What the task asks: For the records below, print the lines from the line with "tetragonal PbTiO3 (P4mm)" through the line with "ordered Mg₀.₅Hg₀.₅Cl₂ (P4̄m2, no." exactly as written; include both end lines and exclude the rest.

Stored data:
-=-=-=-=-

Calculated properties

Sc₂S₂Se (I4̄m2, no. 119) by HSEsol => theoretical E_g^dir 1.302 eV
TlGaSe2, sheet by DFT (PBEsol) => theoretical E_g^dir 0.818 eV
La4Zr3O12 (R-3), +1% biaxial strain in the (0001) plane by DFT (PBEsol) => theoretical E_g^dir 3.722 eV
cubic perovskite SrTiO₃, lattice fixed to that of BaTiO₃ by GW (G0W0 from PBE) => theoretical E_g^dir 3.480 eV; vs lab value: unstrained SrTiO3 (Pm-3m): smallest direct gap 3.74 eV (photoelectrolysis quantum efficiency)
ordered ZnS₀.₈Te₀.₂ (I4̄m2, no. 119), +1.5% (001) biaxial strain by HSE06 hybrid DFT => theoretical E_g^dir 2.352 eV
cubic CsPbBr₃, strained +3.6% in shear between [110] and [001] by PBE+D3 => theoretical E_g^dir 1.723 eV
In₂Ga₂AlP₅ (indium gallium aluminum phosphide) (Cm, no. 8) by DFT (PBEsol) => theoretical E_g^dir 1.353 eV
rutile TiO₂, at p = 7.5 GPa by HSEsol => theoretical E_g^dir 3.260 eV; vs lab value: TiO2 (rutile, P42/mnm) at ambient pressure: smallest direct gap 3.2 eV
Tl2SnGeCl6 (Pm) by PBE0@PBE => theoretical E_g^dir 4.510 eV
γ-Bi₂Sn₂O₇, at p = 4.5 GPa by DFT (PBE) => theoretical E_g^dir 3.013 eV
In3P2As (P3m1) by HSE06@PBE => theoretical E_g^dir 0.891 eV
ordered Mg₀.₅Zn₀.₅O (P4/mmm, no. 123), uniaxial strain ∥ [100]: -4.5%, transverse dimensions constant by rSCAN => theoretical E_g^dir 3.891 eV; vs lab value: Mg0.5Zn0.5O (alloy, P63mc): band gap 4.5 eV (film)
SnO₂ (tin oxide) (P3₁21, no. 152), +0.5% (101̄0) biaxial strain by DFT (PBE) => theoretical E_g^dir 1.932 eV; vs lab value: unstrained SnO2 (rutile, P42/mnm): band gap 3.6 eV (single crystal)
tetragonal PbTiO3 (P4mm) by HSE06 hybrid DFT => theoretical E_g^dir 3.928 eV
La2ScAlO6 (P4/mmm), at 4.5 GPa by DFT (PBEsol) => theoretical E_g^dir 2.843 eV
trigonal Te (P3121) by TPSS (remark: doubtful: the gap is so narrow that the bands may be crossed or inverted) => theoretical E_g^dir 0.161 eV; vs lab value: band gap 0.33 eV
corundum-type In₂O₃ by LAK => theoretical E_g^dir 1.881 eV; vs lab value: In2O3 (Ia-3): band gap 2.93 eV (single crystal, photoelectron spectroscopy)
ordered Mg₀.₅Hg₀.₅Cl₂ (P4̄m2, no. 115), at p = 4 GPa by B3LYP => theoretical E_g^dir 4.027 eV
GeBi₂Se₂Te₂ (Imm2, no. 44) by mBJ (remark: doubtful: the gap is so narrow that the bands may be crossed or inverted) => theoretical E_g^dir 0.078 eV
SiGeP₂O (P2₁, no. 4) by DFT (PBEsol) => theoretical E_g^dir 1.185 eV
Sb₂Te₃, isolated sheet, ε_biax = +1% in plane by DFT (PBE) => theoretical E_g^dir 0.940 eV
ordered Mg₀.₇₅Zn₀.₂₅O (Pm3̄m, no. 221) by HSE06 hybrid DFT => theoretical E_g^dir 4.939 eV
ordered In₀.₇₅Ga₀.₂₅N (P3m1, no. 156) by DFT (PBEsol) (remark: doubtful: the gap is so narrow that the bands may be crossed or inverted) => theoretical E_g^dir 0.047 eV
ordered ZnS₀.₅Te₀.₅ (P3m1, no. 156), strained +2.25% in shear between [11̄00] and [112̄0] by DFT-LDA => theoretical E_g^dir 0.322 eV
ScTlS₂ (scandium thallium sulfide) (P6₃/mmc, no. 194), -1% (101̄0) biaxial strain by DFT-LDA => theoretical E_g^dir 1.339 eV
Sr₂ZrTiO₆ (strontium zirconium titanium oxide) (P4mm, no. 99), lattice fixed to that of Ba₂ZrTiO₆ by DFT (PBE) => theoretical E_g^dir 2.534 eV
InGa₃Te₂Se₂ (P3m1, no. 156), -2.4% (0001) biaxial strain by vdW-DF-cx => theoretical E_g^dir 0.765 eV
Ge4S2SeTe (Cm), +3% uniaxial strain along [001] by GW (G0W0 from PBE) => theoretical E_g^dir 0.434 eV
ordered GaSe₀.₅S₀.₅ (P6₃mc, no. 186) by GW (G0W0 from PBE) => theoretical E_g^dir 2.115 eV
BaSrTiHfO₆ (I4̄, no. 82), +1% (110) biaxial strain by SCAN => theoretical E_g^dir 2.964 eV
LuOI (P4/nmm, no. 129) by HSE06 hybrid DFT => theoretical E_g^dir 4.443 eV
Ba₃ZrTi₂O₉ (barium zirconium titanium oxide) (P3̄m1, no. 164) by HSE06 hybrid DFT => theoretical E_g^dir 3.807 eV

-=-=-=-=-

Output below:
tetragonal PbTiO3 (P4mm) by HSE06 hybrid DFT => theoretical E_g^dir 3.928 eV
La2ScAlO6 (P4/mmm), at 4.5 GPa by DFT (PBEsol) => theoretical E_g^dir 2.843 eV
trigonal Te (P3121) by TPSS (remark: doubtful: the gap is so narrow that the bands may be crossed or inverted) => theoretical E_g^dir 0.161 eV; vs lab value: band gap 0.33 eV
corundum-type In₂O₃ by LAK => theoretical E_g^dir 1.881 eV; vs lab value: In2O3 (Ia-3): band gap 2.93 eV (single crystal, photoelectron spectroscopy)
ordered Mg₀.₅Hg₀.₅Cl₂ (P4̄m2, no. 115), at p = 4 GPa by B3LYP => theoretical E_g^dir 4.027 eV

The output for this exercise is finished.